What is positive phrasing?  Quite simply, positive phrasing is talking to a child using words that direct them towards solutions, what they “can do” instead of what they “cannot do”.  A simple concept, yet powerful in implementation, in the message given to the child.

How many times have you as a parent, a teacher, a childcare professional told a child to “Stop doing that”? Or asked in frustration “Why is this room such a mess?”, or “Why are you bothering me?” when a child interrupts you while you are trying to have an adult conversation?  All the previous phrases are constructed to stop activities, but give the child no way to move forward.  Instead, try taking a calming breath before you respond, and try these phrases instead:

Instead of: “Stop doing that”, try saying: “You need to find something else to do.” You might need to add, “Here are your choices…” if the child needs further direction.

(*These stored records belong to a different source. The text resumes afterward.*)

compound & space group & case & method & remark & vacuum work function [eV] \\
\hline
Pt4Ni4Ga & I4/mmm & (110) surface, 11.1 Å film & r2SCAN & doubtful & 5.23 \\
tetragonal Y₃ScAg₂(101) surface & P4/mmm & 13.6 Å thick & HSE06 & - & 3.41 \\
tetragonal Zr₃TiN₄(100) surface & I4/mmm & 11.2 Å thick & PBEsol & - & 2.46 \\
tetragonal MgLaPdSi₂(100) surface & I-4m2 & 8.3 Å thick & LDA & - & 3.86 \\
rhombohedral V₃N₂(0001) surface & R-3c & 7.1 Å thick & r2SCAN & - & 5.17 \\
monoclinic Mg₅VO₆(010) surface & C2/m & 4.5 Å thick & HSEsol & doubtful: the k-mesh, or the interpolation on it, may be too coarse & 2.89 \\
tetragonal CrNi₂(001) surface & I4/mmm & 10.7 Å thick & r2SCAN & - & 4.43 \\
tetragonal Ta₄CoSi(100) surface & I422 & 6.1 Å thick & HSE06 & - & 3.35 \\
tetragonal Ca₂Ag(100) surface & I4/mcm & 14.8 Å thick & HSEsol+SOC & - & 2.61 \\
hexagonal HfZr₂TiN₄(11-20) surface & P-6m2 & 6.2 Å thick & optB88-vdW & - & 3.88 \\
tetragonal Y₂Pt₂Bi(100) surface & P4/mbm & 11.8 Å thick & BEEF-vdW & - & 3.65 \\
BaIr2Sn2 & Fddd & (010) surface, 5.8 Å film & HSE06 & - & 3.78 \\
tetragonal CsCo₂S₂(101) surface & I4/mmm & 7.1 Å thick & BLYP & doubtful & 3.43 \\
TaCo2Ni & - & (0001) film, about 12 Å thick (on the ordered crystal's own axes), with Ru for the outermost Co & HSE06 & - & 5.40 \\
tetragonal Ti₃In(100) surface & I4/mmm & 8.0 Å thick & r2SCAN+rVV10 & - & 4.08 \\
YZn₃ & - & (001)-oriented film, approx. thickness 10 Å, Cd instead of the outermost Zn & HSE06 & - & 3.09 \\
BaSrIn & - & (110) film, about 14 Å thick, with Na for the outermost Ba & r2SCAN & - & 2.78 \\
Pd4Al & P213 & (001) surface, 9.9 Å film & HSE06 & - & 4.53 \\
hexagonal Mg₂FeGa₃(10-10) surface & P6₃/mmc & 13.5 Å thick & PBEsol & - & 3.78 \\
tetragonal ScZrIn(100) surface & I4mm & 4.9 Å thick & LDA & - & 2.99 \\
hexagonal Mg₂CoSn(0001) surface & P6₃/mmc & 8.6 Å thick & r2SCAN & doubtful & 2.99 \\
monoclinic TiV₆Mn₂(100) surface & C2/m & 13.2 Å thick & PBEsol & - & 4.22 \\
orthorhombic Sc₆Cu₅Zn(010) surface & Cmmm & 6.8 Å thick & SG4 & - & 3.46 \\
tetragonal Zr₂Rh₂Ag(100) surface & P4/mbm & 3.7 Å thick & SCAN+rVV10 & - & 4.00 \\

Simulation summary

SnGe₂Te₃ (No. 8), -3% (100) biaxial strain, out-of-plane dimension fixed / GGA-PBE / avg. in-plane stress (+ = tension) -3.530 GPa
MoCu (R-3m) / r2SCAN+rVV10 / average volume per atom 14 Å3/atom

Instead of: “Why is this room such a mess?”, try saying: “Please put the toys on the shelf.”  You can even make a game of clean-up by setting a timer and pitching in to see who can get the most toys picked up before the timer goes off.

Instead of: “Why are you bothering me?”, try saying: “I can only hear one person at a time. I will listen to you when I am done with my phone call in 10 minutes. “  I suggest you pair this response with a timer, or a measurable time, such as “when two songs are done playing”, and stick to your side of the deal.

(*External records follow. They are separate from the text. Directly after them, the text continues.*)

[r2SCAN] Zr2GeP3 (P-4m2): formation energy from the elements = -1.0 eV/atom
[r2SCAN] W3Sn (Pm-3n): formation energy from the elements = 0.4 eV/atom
[rev-vdW-DF2] ordered Sc2BiSe0.5S0.5 (I-4m2) (remark: doubtful: it includes the strain energy of another functional's geometry): formation energy from the elements = -1.2 eV/atom
[PBEsol] Pb3Au2Zn2P4 (P-3m1): formation energy from the elements = -0.1 eV/atom
[r2SCAN] Mo2Se3Te (P-1), P-1 order with 41% unlike pairs (remark: doubtful: it includes the strain energy of another functional's geometry): formation energy from the elements = -0.6 eV/atom
[r2SCAN] La2GaO2 (I4/mmm): formation energy from the elements = -2.5 eV/atom
[HSE06+D3(BJ)] Pt3TeSe5 (R3) (remark: doubtful: it includes the strain energy of another functional's geometry): formation energy from the elements = -0.4 eV/atom
[HSE06] Ti3NbMn4 (Fmmm) (remark: doubtful: it includes the strain energy of another functional's geometry): formation energy from the elements = 0.6 eV/atom
[r2SCAN+D3(BJ)] CuInI4 (C2/m): formation energy from the elements = -0.7 eV/atom
[HSE06] IrAuS4 (P2/m): formation energy from the elements = -0.3 eV/atom
[PET-OMAD-S (machine-learned potential)] Cd3SSe2 (P3m1): formation energy from the elements = -0.6 eV/atom
[r2SCAN] CuInBr4 (C2/m) (remark: doubtful: it includes the strain energy of another functional's geometry): formation energy from the elements = -0.9 eV/atom
[r2SCAN] Ni2Pd2In5Bi (P3m1): formation energy from the elements = -0.3 eV/atom
[SG4] Cu2HgGeSe2Te2 (P1) (remark: doubtful: it includes the strain energy of another functional's geometry): formation energy from the elements = -0.1 eV/atom
[PBEsol] ordered LaZn1.5Hg2.5 (C2): formation energy from the elements = -0.3 eV/atom
[PBEsol] Zn4O3S (I-42m): formation energy from the elements = -1.3 eV/atom
[PBEsol] Ti2Cu (Fd-3m): formation energy from the elements = 0.0 eV/atom; vs experimental value: Ti2Cu (I4/mmm): formation enthalpy -24.6 kJ/mol, or -0.08499 eV/atom (calorimetry)
[MACE-MPA-0 (machine-learned potential)] MnFe4Co2Pd (I4/mmm): formation energy from the elements = 0.1 eV/atom
[vdW-DF3-opt2] KHgF3 (Pm-3m): formation energy from the elements = -2.0 eV/atom
[LDA] SrCuS2 (P4/mmm) (remark: doubtful: it includes the strain energy of another functional's geometry): formation energy from the elements = -1.2 eV/atom
[MS-B86bl] Cu2ZnSnS2Se2 (P1), P1 order with 50% unlike pairs (remark: doubtful: it includes the strain energy of another functional's geometry): formation energy from the elements = -0.3 eV/atom
[PBEsol] TiTa2Mo (Fm-3m): formation energy from the elements = 0.0 eV/atom
[MACE-MPA-0 (machine-learned potential)] BiSbSe3 (Cm): formation energy from the elements = -0.3 eV/atom
[r2SCAN] MnCo4Ni (P2/m): formation energy from the elements = 0.0 eV/atom
[RPA@r2SCAN] ScCrB4 (Cmmm): formation energy from the elements = -0.7 eV/atom
[PBEsol] In4NSb3 (I222): formation energy from the elements = 0.2 eV/atom
[vdW-DF-cx] RuInO4 (P21/c) (remark: doubtful: it includes the strain energy of another functional's geometry): formation energy from the elements = -1.4 eV/atom
[PBEsol] NiPtCu12 (P-1): formation energy from the elements = 0.0 eV/atom
[r2SCAN] LaNiRhSn2 (P4/nmm): formation energy from the elements = -0.7 eV/atom
[r2SCAN+D3(BJ)] SbP5 (Cm): formation energy from the elements = 0.1 eV/atom
[r2SCAN] Cs2BiSbO4 (C2): formation energy from the elements = -1.5 eV/atom
[r2SCAN] Tl2GeClBr5 (I4mm): formation energy from the elements = -0.9 eV/atom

DFT results

At the SevenNet-0 (machine-learned potential) level, a (100) slab of intermetallic Nb2RhCo2 (space group P4/mbm) (t_film = 13.5 Å) shows a γ_surf of 2.02 J m⁻².
At the HSE06 level, a (11-20) slab of titanium indium tin carbide (Ti4InSnC2) (space group P-6m2) (t_film = 6.2 Å) (remark: doubtful: it includes the strain energy of another functional's geometry) shows a γ_surf of 2.30 J m⁻².
At the HSE06 level, the (010) surface of AgZnInSe3 (space group Cm) (6.2 Å film) shows a γ_surf of 0.33 J m⁻².
According to PET-OMat-S (machine-learned potential), a (11-20) slab of Ga4 N1 P3 (space group P3m1) (t_film = 3.7 Å) has a γ_surf of 0.33 J m⁻².
According to vdW-DF3-opt1, a (010) slab of potassium strontium zinc sulfide (K2SrZn2S4) (space group C2/m) (t_film = 8.0 Å) (remark: doubtful: it includes the strain energy of another functional's geometry) has a γ_surf of 0.66 J m⁻².
At the r²SCAN+D3(BJ)-ATM level, a (110) slab of N2 O1 Zr2 (space group C2/m) (t_film = 11.7 Å) shows a γ_surf of 2.14 J m⁻².
At the PET-OMat-S (machine-learned potential) level, a (100) slab of cesium vanadium sulfide (CsVS3) (space group P-1) (t_film = 10.3 Å) shows a γ_surf of 0.12 J m⁻².
According to MS-PBEl, a (100) slab of yttrium scandium antimonide (YScSb) (space group P4/nmm) (t_film = 10.7 Å) (remark: doubtful: it includes the strain energy of another functional's geometry) has a γ_surf of 1.16 J m⁻².
According to r²SCAN, a (10-10) slab of intermetallic Sc2Fe3Cu (space group P63/mmc) (t_film = 12.5 Å) has a γ_surf of 1.79 J m⁻².
At the PET-OMat-S (machine-learned potential) level, a (010) slab of strontium gold tin sulfide (SrAu2SnS4) (space group I222) (t_film = 19.0 Å) shows a γ_surf of 0.30 J m⁻².
According to r²SCAN, a (11-20) slab of intermetallic Ni2AgAl3 (space group P3m1) (t_film = 4.2 Å) has a γ_surf of 1.52 J m⁻².
According to r²SCAN, a (11-20) slab of scandium copper selenide (ScCuSe2) (space group P3m1) (t_film = 11.7 Å) has a γ_surf of 0.58 J m⁻².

Computed values

TaTiN<sub>2</sub> (tantalum titanium nitride) [No. 44] / r²SCAN / density of states within about 0.2 eV of the Fermi level 0.663 states/eV per atom / mean Fermi velocity 2.452 10⁵ m/s
Cd2BiBr [R-3m], at 2 GPa / LDA+SOC / density of states within about 0.2 eV of the Fermi level 0.413 states/eV per atom / mean Fermi velocity 5.006 10⁵ m/s
TiTaSi<sub>4</sub> (titanium tantalum silicide) [No. 38], -0.5% uniaxial strain along [010] / GGA-PBEsol / density of states within about 0.2 eV of the Fermi level 0.433 states/eV per atom / energy relative to the unstrained cell 0.228 meV/atom / uniaxial stress, positive in tension -1.025 GPa
B4N3As [Imm2], on the lattice of B4N3P / GFN1-xTB (tight binding) / density of states within about 0.2 eV of the Fermi level 0.132 states/eV per atom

We ran HSE06 on r2SCAN geometries on an O atom (bonded to 2 In and 2 Zn; 2.57 Å from the defect) at interstitial H (charge +1; as a hydroxyl; nearest metals Ga at 2.3 Å, Zn at 2.5 Å, In at 2.6 Å, Ga at 2.8 Å and Zn at 3.4 Å) in low-density a-InGaZnO<sub>4</sub> (ρ = 5.24 g/cm³) (remark: such values missed their lab check; a learned potential made the glass; includes a lasting rearrangement of the glass) and found that its oxygen-17 quadrupolar coupling C_Q is -2.62 MHz.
r2SCAN+D3(BJ) run on rhombohedral Bi2Te3 finished: calculated energy gap = 0.7 eV [experiment: band gap = 0.15 eV (0 K)]
LDA run on YTi2N3 (I4/mmm, tetragonal), external pressure of 3 GPa finished: calculated energy gap = 0.0 eV
PBEsol run on ordered Sn0.125Si0.875 (I-42m, tetragonal), external pressure of 2 GPa finished: calculated energy gap = 0.3 eV
r²SCAN run on Lu3Y2GaN6 (P-6m2, hexagonal), constrained to the Sc3Y2GaN6 lattice finished: calculated energy gap = 1.2 eV
HISS run on Z-phase TaCrN, +1% equibiaxial strain in (100) finished: calculated energy gap = 0.0 eV
LDA run on Be2CuInTe4 (I-42m, tetragonal) finished: calculated energy gap = 0.7 eV
r2SCAN+rVV10 run on Pb3Zn2Se5 (R3m, rhombohedral), constrained to the Pb3Zn2S5 lattice finished: calculated energy gap = 0.5 eV
evGW0@r2SCAN run on ordered CaAs0.5P3.5 (P1, triclinic) finished: calculated energy gap = 1.3 eV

In all the above examples, you are giving the child a way to move forward.  You are constructing your phrases in a way to stimulate their thinking towards solving the problem at hand.  You are telling them that they “can”.  If all a child hears is “no” and “you can’t”, that child internalizes failure.  When instead a child is redirected, they began to internalize success.  Our goal as caretakers of children should always be to help the child to be successful, to stimulate growth, to internalize positive messages.  Positive phrasing can contribute to behavior management in a way that helps a child learn and move forward.

Take a few minutes to think through common phrases that you say when talking with your child, or the children in your care.  Write down a few of these phrases and then brainstorm some ways that you can reword your phrase in a more positive way.  Practice the positive phrases out loud.  As simple as this exercise sounds, in practice you may find rephrasing more difficult than you anticipate.  A little awkward at first, keep trying until this new way of communicating becomes habit.  Your effort and your example will make a difference, a difference that helps lead to happier times for both you and your children.